Presented By O'Reilly and Cloudera
Make Data Work
22–23 May 2017: Training
23–25 May 2017: Tutorials & Conference
London, UK

The state of Spark in the cloud

Nicolas Poggi (Barcelona Supercomputing-Microsoft Research Center)
14:0514:45 Thursday, 25 May 2017
Big data and the Cloud, Spark & beyond
Location: Capital Suite 12
Level: Intermediate

Who is this presentation for?

  • Data engineers, managers, those in operations, and data scientists

Prerequisite knowledge

  • A basic understanding of Spark or Hive
  • Familiarity with cloud usage and offerings

What you'll learn

  • Compare current cloud offerings on Spark, including versions, architectures, and price performance, and learn how different they are from Hive and Hadoop
  • Understand where Spark shines over Hive, Hadoop, and Mahout
  • Get an introduction to BigBench and benchmarking in general


Cloud providers currently offer convenient on-demand managed big data clusters (PaaS) with a pay-as-you-go model. In PaaS, analytical engines such as Spark and Hive come ready to use, with a general-purpose configuration and upgrade management. Over the last year, the Spark framework and APIs have been evolving very rapidly, with major improvements on performance and the release of v2, making it challenging to keep up-to-date production services both on-premises and in the cloud for compatibility and stability.

Nicolas Poggi evaluates the out-of-the-box support for Spark and compares the offerings, reliability, scalability, and price-performance from major PaaS providers, including Azure HDinsight, Amazon Web Services EMR, Google Dataproc, and Rackspace Cloud Big Data, with an on-premises commodity cluster as baseline. Nicolas uses BigBench, the brand new standard (TPCx-BB) for big data systems, with both Spark and Hive implementations for benchmarking the systems. BigBench combines SQL queries, MapReduce, user code (UDF), and machine learning, which makes it ideal to stress Spark libraries (SparkSQL, DataFrames, MLlib, etc.).

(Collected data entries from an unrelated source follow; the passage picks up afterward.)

Relaxed surfaces of Nd11Ni4In9 (Cmmm)

Miller indices refer to the conventional cell with roughly a = 14.8 Å, b = 22.3 Å, c = 3.8 Å. A slab's termination, or an adsorbate's site, needn't be the most stable one. Unless it was free, the lattice is the bulk crystal's, which may come from another functional.

A (110) slab (18 In, 22 Nd and 8 Ni atoms), relaxed in RPBE:
48
Lattice="3.8224 0 0 0 27.1176 0 0 0 28.0344" pbc="T T F"
Nd 0 26.87 7.861
Nd 0 8.328 8.803
In 1.911 11.034 8.764
Nd 0 21.829 8.819
In 1.911 24.485 8.767
In 1.911 5.82 9.745
Nd 0 3.135 9.797
In 1.911 19.334 9.764
Nd 0 16.659 9.883
In 1.911 13.633 10.371
In 1.911 0.114 10.456
Ni 1.911 8.711 10.815
Ni 1.911 22.289 10.795
Nd 0 10.98 11.676
Nd 0 24.527 11.676
In 1.911 4.094 12.366
In 1.911 17.678 12.4
Nd 0 7.044 12.466
Nd 0 20.591 12.459
Nd 0 14.646 12.95
Nd 0 1.096 12.956
Ni 1.911 12.559 13.43
Ni 1.911 26.121 13.38
In 1.911 9.389 14.017
In 1.911 22.947 14.017
Ni 1.911 6.218 14.605
Ni 1.911 19.774 14.655
Nd 0 4.131 15.085
Nd 0 17.681 15.078
In 1.911 1.099 15.634
Nd 0 11.733 15.569
Nd 0 25.304 15.576
In 1.911 14.683 15.669
Nd 0 7.797 16.358
Nd 0 21.368 16.358
Ni 1.911 10.066 17.22
Ni 1.911 23.606 17.239
In 1.911 18.663 17.578
In 1.911 5.144 17.663
Nd 0 2.118 18.151
Nd 0 15.642 18.237
In 1.911 12.957 18.289
In 1.911 26.561 18.27
Nd 0 10.449 19.231
Nd 0 24.066 19.215
In 1.911 7.743 19.27
In 1.911 21.409 19.267
Nd 0 19.025 20.173

A (110) slab with N added as an adsorbate (36 In, 1 N, 44 Nd and 16 Ni atoms), relaxed in RPBE with the first 70 atoms held:
97
Lattice="7.6449 0 0 0 27.1176 0 0 0 28.0344" pbc="T T F"
Nd 0 26.87 6.611
Nd 3.822 26.87 6.611
In 1.911 11.034 7.514
In 5.734 11.034 7.514
In 1.911 24.485 7.517
In 5.734 24.485 7.517
Nd 0 8.328 7.553
Nd 3.822 8.328 7.553
Nd 0 21.829 7.569
Nd 3.822 21.829 7.569
Nd 0 3.135 8.547
Nd 3.822 3.135 8.547
In 1.911 5.82 8.495
In 5.734 5.82 8.495
In 1.911 19.334 8.514
In 5.734 19.334 8.514
Nd 0 16.659 8.633
Nd 3.822 16.659 8.633
In 1.911 13.633 9.121
In 5.734 13.633 9.121
In 1.911 0.114 9.206
In 5.734 0.114 9.206
Ni 1.911 22.289 9.545
Ni 5.734 22.289 9.545
Ni 1.911 8.711 9.565
Ni 5.734 8.711 9.565
Nd 0 10.98 10.426
Nd 3.822 10.98 10.426
Nd 0 24.527 10.426
Nd 3.822 24.527 10.426
In 1.911 4.094 11.116
In 5.734 4.094 11.116
Nd 0 7.044 11.216
Nd 3.822 7.044 11.216
In 1.911 17.678 11.15
In 5.734 17.678 11.15
Nd 0 20.591 11.209
Nd 3.822 20.591 11.209
Nd 0 1.096 11.706
Nd 3.822 1.096 11.706
Nd 0 14.646 11.7
Nd 3.822 14.646 11.7
Ni 1.911 26.121 12.13
Ni 5.734 26.121 12.13
Ni 1.911 12.559 12.18
Ni 5.734 12.559 12.18
In 1.911 9.389 12.767
In 5.734 9.389 12.767
In 1.911 22.947 12.767
In 5.734 22.947 12.767
Ni 1.911 6.218 13.355
Ni 5.734 6.218 13.355
Ni 1.911 19.774 13.405
Ni 5.734 19.774 13.405
Nd 0 4.131 13.835
Nd 3.822 4.131 13.835
Nd 0 17.681 13.828
Nd 3.822 17.681 13.828
Nd 0 11.733 14.319
Nd 3.822 11.733 14.319
Nd 0 25.304 14.326
Nd 3.822 25.304 14.326
In 1.911 1.099 14.384
In 5.734 1.099 14.384
In 1.911 14.683 14.419
In 5.734 14.683 14.419
Nd 0 7.797 15.108
Nd 3.822 7.797 15.108
Nd 0 21.368 15.108
Nd 3.822 21.368 15.108
Ni 1.911 10.079 15.978
Ni 5.734 10.086 15.99
Ni 1.911 23.584 15.973
Ni 5.734 23.573 15.984
In 5.734 18.745 16.185
In 1.911 5.149 16.409
In 5.734 5.152 16.411
In 1.911 18.632 16.384
Nd 3.824 2.116 16.903
Nd 7.643 2.116 16.903
In 1.911 13.021 17.047
In 5.733 12.969 17.027
In 1.912 26.55 17.028
Nd 3.963 15.769 17.113
Nd 7.505 15.769 17.112
In 5.733 26.555 17.05
In 1.911 7.759 18.014
In 5.734 7.774 18.009
Nd 0.014 10.472 17.987
Nd 3.808 10.472 17.987
Nd 0.02 24.021 17.957
Nd 3.802 24.02 17.957
In 1.911 21.321 18.081
In 5.734 21.35 18.054
N 5.733 17.271 18.277
Nd 3.994 18.795 18.932
Nd 7.473 18.794 18.932

A (110) slab (36 In, 44 Nd and 16 Ni atoms), relaxed in RPBE with the first 70 atoms held:
96
Lattice="7.6449 0 0 0 27.1176 0 0 0 28.0344" pbc="T T F"
Nd 0 26.87 6.611
Nd 3.822 26.87 6.611
In 1.911 11.034 7.514
In 5.734 11.034 7.514
In 1.911 24.485 7.517
In 5.734 24.485 7.517
Nd 0 8.328 7.553
Nd 3.822 8.328 7.553
Nd 0 21.829 7.569
Nd 3.822 21.829 7.569
Nd 0 3.135 8.547
Nd 3.822 3.135 8.547
In 1.911 5.82 8.495
In 5.734 5.82 8.495
In 1.911 19.334 8.514
In 5.734 19.334 8.514
Nd 0 16.659 8.633
Nd 3.822 16.659 8.633
In 1.911 13.633 9.121
In 5.734 13.633 9.121
In 1.911 0.114 9.206
In 5.734 0.114 9.206
Ni 1.911 22.289 9.545
Ni 5.734 22.289 9.545
Ni 1.911 8.711 9.565
Ni 5.734 8.711 9.565
Nd 0 10.98 10.426
Nd 3.822 10.98 10.426
Nd 0 24.527 10.426
Nd 3.822 24.527 10.426
In 1.911 4.094 11.116
In 5.734 4.094 11.116
Nd 0 7.044 11.216
Nd 3.822 7.044 11.216
In 1.911 17.678 11.15
In 5.734 17.678 11.15
Nd 0 20.591 11.209
Nd 3.822 20.591 11.209
Nd 0 1.096 11.706
Nd 3.822 1.096 11.706
Nd 0 14.646 11.7
Nd 3.822 14.646 11.7
Ni 1.911 26.121 12.13
Ni 5.734 26.121 12.13
Ni 1.911 12.559 12.18
Ni 5.734 12.559 12.18
In 1.911 9.389 12.767
In 5.734 9.389 12.767
In 1.911 22.947 12.767
In 5.734 22.947 12.767
Ni 1.911 6.218 13.355
Ni 5.734 6.218 13.355
Ni 1.911 19.774 13.405
Ni 5.734 19.774 13.405
Nd 0 4.131 13.835
Nd 3.822 4.131 13.835
Nd 0 17.681 13.828
Nd 3.822 17.681 13.828
Nd 0 11.733 14.319
Nd 3.822 11.733 14.319
Nd 0 25.304 14.326
Nd 3.822 25.304 14.326
In 1.911 1.099 14.384
In 5.734 1.099 14.384
In 1.911 14.683 14.419
In 5.734 14.683 14.419
Nd 0 7.797 15.108
Nd 3.822 7.797 15.108
Nd 0 21.368 15.108
Nd 3.822 21.368 15.108
Ni 1.911 10.055 15.971
Ni 5.734 10.062 15.978
Ni 1.911 23.606 15.977
Ni 5.734 23.598 15.983
In 1.911 18.669 16.319
In 5.734 18.668 16.322
In 1.911 5.139 16.407
In 5.734 5.139 16.408
Nd 0 2.131 16.909
Nd 3.822 2.131 16.909
In 1.912 12.945 17.043
In 5.733 12.946 17.042
Nd 0.002 15.632 16.993
Nd 3.821 15.633 16.993
In 1.912 26.568 17.027
In 5.733 26.568 17.027
In 1.911 7.728 18.026
In 5.734 7.731 18.024
Nd 0.003 10.428 17.984
Nd 3.82 10.428 17.984
In 1.911 21.402 18.034
In 5.734 21.4 18.034
Nd 0.002 24.06 17.959
Nd 3.82 24.059 17.959
Nd 0.002 19.003 18.921
Nd 3.821 19.004 18.921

The work is framed within the ALOJA research project, which features an open source benchmarking and analysis platform that has been recently extended to support SQL-on-Hadoop engines and BigBench. The ALOJA project aims to lower the total cost of ownership (TCO) of big data deployments and study their performance characteristics for optimization. Nicolas highlights how to easily repeat the benchmarks through ALOJA and benefit from BigBench to optimize your Spark cluster for advanced users. The work is a continuation of a paper to be published at the IEEE Big Data 16 conference. (A preprint copy can be obtained here.)

Photo of Nicolas Poggi

Nicolas Poggi

Barcelona Supercomputing-Microsoft Research Center

Nicolas Poggi is an IT professional and researcher with focus on performance and scalability of data-intensive applications. Nicolas leads a new research project on upcoming architectures for the web at the Barcelona Super Computing and Microsoft Research Joint Center in Barcelona. Nicolas combines a pragmatic approach to performance and scalability from his web industry experience with research in server resource management (such as leveraging machine-learning techniques to optimize performance and profits on the web). Nicolas is a frequent speaker at and organizer for the Barcelona web performance community. He founded and has spoken at the Barcelona Web Performance group and is organizing the upcoming WebPerfDays event in Barcelona. Nicolas also lectures for master’s classes at UPC. He holds a PhD from BarcelonaTech (UPC).